# proving trigo identities

• Jun 28th 2007, 07:44 AM
colloquial
proving trigo identities
1. Given that A=B+C, prove that tanA-tanB-tanC=tanAtanBtanC

I can do it but if it's tan A + tan B...not minus.

and I have a real problem with proving. problem is, I don't know where to start from if I'm trying to solve a 'prove' question. any advice?

thank you so much!
• Jun 28th 2007, 07:58 AM
CaptainBlack
Quote:

Originally Posted by colloquial
1. Given that A=B+C, prove that tanA-tanB-tanC=tanAtanBtanC

I can do it but if it's tan A + tan B...not minus.

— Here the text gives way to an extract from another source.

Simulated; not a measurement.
{"formula": "Zn2NiTeO6", "space_group": "C2/c", "property": "magnetic ground state among collinear orders", "method": {"name": "r²SCAN+U (U = 2.4 eV on Ni)", "program": "dft", "known_error": "On oxides and halides with a U in our tests, it told rightly whether a magnet has a net moment or is an antiferromagnet in 158 of 184, missed measured ordered moments by 0.3 μB on average, and gave an order to 10 of 11 that really have none. Its competing phases and elements may have used any of our builds. Put on one zero, their energies agreed within 0.13 meV per atom in nine of ten, but about one magnetic run in fifty ended in another state."}, "notes": ["The moments are spins alone, and a site's is that within a sphere whose radius is about 0.4 of its atom's shortest bond.", "A label such as O1 counts that element's sites, in the structure's order.", "The values with spin–orbit coupling rest on a further run, with no atom moved and the spins started along c. All the others leave it out.", "In our tests on oxides of divalent Mn or Ni, the gap in r²SCAN with a U was mostly too narrow, by up to 1.8 eV."], "caution": "Some of these results are doubtful; see the notes after them.", "structure": {"cell": {"a": 10.149, "b": 8.578, "c": 5.352, "beta": 111.36}, "sites": [["Zn", "8f", 0.2048, 0.091, 0.3667], ["Ni", "4e", 0, 0.4126, 0.25], ["Te", "4e", 0, 0.7572, 0.25], ["O", "8f", 0.1066, 0.4073, 0.9898], ["O", "8f", 0.1155, 0.087, 0.9783], ["O", "8f", 0.1243, 0.2591, 0.5375]], "relaxed_in": "r²SCAN+U (U = 2.4 eV on Ni)", "starting_structure": "a calculated one from the Alexandria database"}, "values": {"magnetic_order": "ferromagnetic", "kind_of_order_is_decided_in_this_method": false, "net_moment_μB_per_formula_unit": 2.0, "magnetisation_T": 0.21, "site_moments_μB": {"Ni": 1.67, "O1": 0.09, "O3": 0.04}, "with_spin_orbit": {"sizes_of_spin_moments_μB": {"Ni": 1.67}, "net_spin_moment_μB_per_formula_unit": 2.0}, "without_it_on_the_same_k_points": {"sizes_of_spin_moments_μB": {"Ni": 1.67}, "net_spin_moment_μB_per_formula_unit": 2.0}, "list_of_orders": [{"order": "spins opposed in none of the Ni–Ni pairs at 3.07 Å and all at 5.55 Å", "energy_meV_per_magnetic_atom": -0.2}, {"order": "spins opposed in none of the Ni–Ni pairs at 3.07 Å and half at 5.55 Å", "energy_meV_per_magnetic_atom": -0.2}, {"order": "parallel spins", "energy_meV_per_magnetic_atom": 0}, {"order": "spins opposed in 1/4 of the Ni–Ni pairs at 3.07 Å and half at 5.55 Å", "energy_meV_per_magnetic_atom": 1.5}, {"order": "spins opposed in all of the Ni–Ni pairs at 3.07 Å and none at 5.55 Å", "energy_meV_per_magnetic_atom": 6.8}]}, "ground_state": {"method": "r²SCAN+U", "program": "dft", "energy_above_hull_meV_per_atom": 46}, "notes_on_the_results": {"notes": ["By their coarse meshes of k-points, the list's energies can be several meV off.", "In a separate calculation of its elastic constants at 0 K, a strain lowered the structure's energy, so it came out mechanically unstable. These values are for it undistorted.", "The magnetic order is undecided, since the lowest states are too close to rank with confidence. One of them has opposed spins and no net moment, and the values are for another.", "No state is clearly lower than this one, of those found from 12 collinear starts. The list's distances and energies, per Ni, are from rougher runs with fewer k-points, on the structure relaxed from parallel spins. With the full k-points, and relaxed only where that promised a gain, the best other state lies 0.2 meV per Ni lower. That is so slight that parallel spins are shown by convention. The gap depends on the order: in r²SCAN+U and on the same k-points, another state, with opposed spins and no net moment, has a gap that is 0.07 eV wider. The list leaves out further states, from +3.1 up."]}}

and I have a real problem with proving. problem is, I don't know where to start from if I'm trying to solve a 'prove' question. any advice?

thank you so much!

It's just a rewrite of the tan of a sum identity:

$
\tan(B+C) = \frac{\tan(B)+\tan(C)}{1-\tan(B)\tan(C)}
$

so:

$
\tan(A) = \frac{\tan(B)+\tan(C)}{1-\tan(B)\tan(C)}
$

rearranging:

$
\tan(A) - \tan(A) \tan(B) \tan(C)= \tan(B)+\tan(C)
$

then:

$
\tan(A) - \tan(B) -\tan(C)=\tan(A)\tan(B)\tan(C)
$

Here we start from the known, and work towards what we have to prove.

RonL
• Jun 28th 2007, 08:03 AM
Soroban
Hello, colloquial!

This is easier than you think . . .

Quote:

1. Given that $A\:=\:B+C$, prove that: . $\tan A -\tan B - \tan C \:=\:\tan A\tan B\tan C$

We have been given: . $A\;=\;B+C$

Take the tangent of both sides: . $\tan A \;=\;\tan(B + C)$

. . and we have: . $\tan A \;=\;\frac{\tan B + \tan C}{1 - \tan B\tan C}\quad\Rightarrow\quad \tan A \,-\, \tan A\tan B\tan C \;=\;\tan B \,+\,\tan C$

Therefore: . $\tan A - \tan B - \tan C \;=\;\tan A\tan B\tan C$

Edit: Too fast for me, Cap'n!
• Jun 28th 2007, 08:13 AM
CaptainBlack
Quote:

Originally Posted by Soroban
Edit: Too fast for me, Cap'n!

Hope this helps:

"I woke up this mornin'
with those beaten to MathHelpForum reply blues <der dar dur dum>..."

CFB
• Jun 28th 2007, 08:14 AM
Jhevon
Quote:

Originally Posted by CaptainBlack
CFB

is that an abbreviation of your blues name? what's it stand for?
• Jun 28th 2007, 08:16 AM
colloquial
thank you!
oh dear lord I never expected it to be this easy, I went all the way:
expanding tanAtanBtanC to thinking that A+B+C=180 (although it wasn't stated).

proving: not my favourite.
• Jun 28th 2007, 08:47 AM
Soroban
Hello, colloquial!

Quote:

. . . thinking that $A+B+C\,=\,180$ (although it wasn't stated).
The other identity you referred to is one of my favorites.
. . I also started with angles $A,\,B,\,C$ in a triangle . . . *blush*

• Jun 28th 2007, 12:38 PM
CaptainBlack
Quote:

Originally Posted by Jhevon
is that an abbreviation of your blues name? what's it stand for?